Maybe (D) because more cops are not necessarily more equipped to deter violent crime, and what the city official says still stands, that the increase in pop is still a more relevant factor that the citizen is not considering. Maybe they weren't doing anything to deter violent crime before, and they are still not, and therefore what the citizen is saying is still incorrect, and what the city official is saying is still reasonable?
Please help me resolve/reconcile/explain why (D) is wrong and (E) is right, the right way!
Thanks!
Comments
I don’t think it matters what the citizen has to say.The question stem asks us to weaken the council member’s argument. We don’t have to strengthen the other argument. We only care about the citizen to the extent that he provides context for the council member’s point.
The council member suggest that because there are fewer victims per 100 people there is a reason to believe that law enforcement is not less capable of handling violent crime. But the number of victims has nothing to do with the amount of crime or whether the cops can handle it.
D talks to the number of cops, but that doesn’t get to the council member’s argument. It may help the citizen’s argument, but that’s not the task at hand.
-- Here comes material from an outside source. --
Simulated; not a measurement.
{"formula": "Re2Al", "space_group": "I4/mmm", "property": "the formation energy and the cohesive energy", "method": {"name": "the RPA on formation and cohesion, starting from the crystal as relaxed in r²SCAN", "program": "VASP 6.6.1", "as_run": ["VASP calculated the energy by the RPA, with exact exchange, on r²SCAN's orbitals, for the structure that r²SCAN relaxed, and moved no atom."], "by_quantity": ["formation energy, cohesive energy: RPA"], "in_general": "Exact exchange plus correlation in the random-phase approximation (RPA), on r²SCAN's orbitals, for the relaxed crystal, its elements and most free atoms, without vibrations. It takes metals and magnets. In our tests it missed 41 measured formation enthalpies by 0.05 eV per atom on average, and r²SCAN by 0.07. Twelve light insulators' cohesive energies were 0.1 to 0.4 eV per atom below the measurements in Goldzak et al. (2022). VASP gives the exchange and correlation energies. In a second check, our DFT code repeats them for the crystal and most elements, but no free atom. Our own scripts combine and extrapolate runs with several cutoffs, k-meshes, boxes and frozen cores.", "caveats": ["The error is judged from the changes with the k-mesh and from tests against a second program. The cohesive energy's error also has an allowance for the free atoms, which is largest, and partly a guess, for an open d shell. Both errors leave out the RPA's own error.", "The RPA's orbitals, r²SCAN's and not PBEsol's, were chosen here partly because they matched measured energies and volumes slightly better, in tests that may have included this crystal."]}, "notes": ["VASP calculated the energy by the RPA, with exact exchange, on r²SCAN's orbitals, for the structure that r²SCAN relaxed, and moved no atom.", "The exact exchange has a correction for the frozen outer core of Al, from separate runs with and without those shells in the valence.", "The error is judged from the changes with the k-mesh and from tests against a second program. The cohesive energy's error also has an allowance for the free atoms, which is largest, and partly a guess, for an open d shell. Both errors leave out the RPA's own error. The calculations went as far as 216 k-points for Re₂Al, with reduced cutoffs on the finest mesh."], "values": {"formation_energy_by_the_RPA_in_eV_per_atom": -0.25, "cohesive_energy_by_the_RPA_in_eV_per_atom": 6.57}, "structure": {"cell": {"a": 2.984, "c": 9.564}, "sites": [["Re", "4e", 0, 0, 0.3307], ["Al", "2a", 0, 0, 0]], "relaxed_in": "r²SCAN", "starting_structure": "a calculated one from the Materials Project"}, "notes_on_the_results": {"notes": ["Formation energy by the RPA: −0.25 ± 0.03 eV per atom, from hcp Re (space group P6_3/mmc) and fcc Al (space group Fm-3m), whose energies were found beforehand. Solid Re and Al are as r²SCAN+rVV10 relaxed them.", "r²SCAN itself gives a formation energy of −0.306 eV per atom.", "Cohesive energy by the RPA: 6.57 ± 0.08 eV per atom, from free atoms, without zero-point motion. For comparison, it gives 7.87 for hcp Re and 3.22 for fcc Al, in eV per atom.", "r²SCAN itself gives a cohesive energy of 6.53 eV per atom. On the same structure as the RPA, exact exchange alone gives 1.0 eV per atom. All of these leave out spin–orbit coupling, which lowers a free atom of Re, whose shell is open. That alone would make a measured cohesive energy lower."], "on_the_method": {"uncertainty_of_the_calculation": {"formation energy": "0.03 eV per atom", "cohesive energy": "0.08 eV per atom"}}}, "run_times": {"this_calculation": ["Choice of k-meshes: 1 s on 4 vCPUs (Intel Xeon).", "VASP, r²SCAN ground state (3 atoms, 24×24×24 k-mesh): 2.0 min on 16 vCPUs (Intel Xeon).", "VASP, RPA@r²SCAN total energy with its ground state (3 atoms, 3×3×3 k-mesh, 400 eV cutoff, all bands, 267 eV response cutoff): 2.5 min on 16 vCPUs (AMD EPYC).", "VASP, EXX@r²SCAN energy with its ground state, 2 runs (3 atoms, 5×5×5 k-mesh): 49 to 54 s each on 16 vCPUs.", "VASP, RPA@r²SCAN total energy at reduced cutoffs with its ground state, 2 runs (3 atoms, 320 eV cutoff, bands to 220 eV, 150 eV response cutoff): 37 s (3×3×3 k-mesh) and 1.9 min (4×4×4 k-mesh) on 16 vCPUs (AMD EPYC).", "VASP, RPA@r²SCAN total energy at reduced cutoffs with its ground state (3 atoms, 6×6×6 k-mesh, 320 eV cutoff, bands to 220 eV, 150 eV response cutoff): 5.3 min on 32 vCPUs (AMD EPYC).", "Together these used 5.2 vCPU-hours."]}}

However many cops there are doesn’t account for the change in the number of victims. If there’s 20 crimes and 10 victims per 100 people and now there are 20 crimes and 3 victims per 100 people, the number of cops hasn’t necessarily changed that.
E talks about the difference in victims per 100 people. E says that the healthcare system is better now. The people who would have died no longer die. It’s not that that cops can handle the amount of crime any better, it’s just that people who otherwise would have died didn’t and so you can’t claim that just because there are fewer victims per 100 people now that law enforcement’s ability is not decreasing.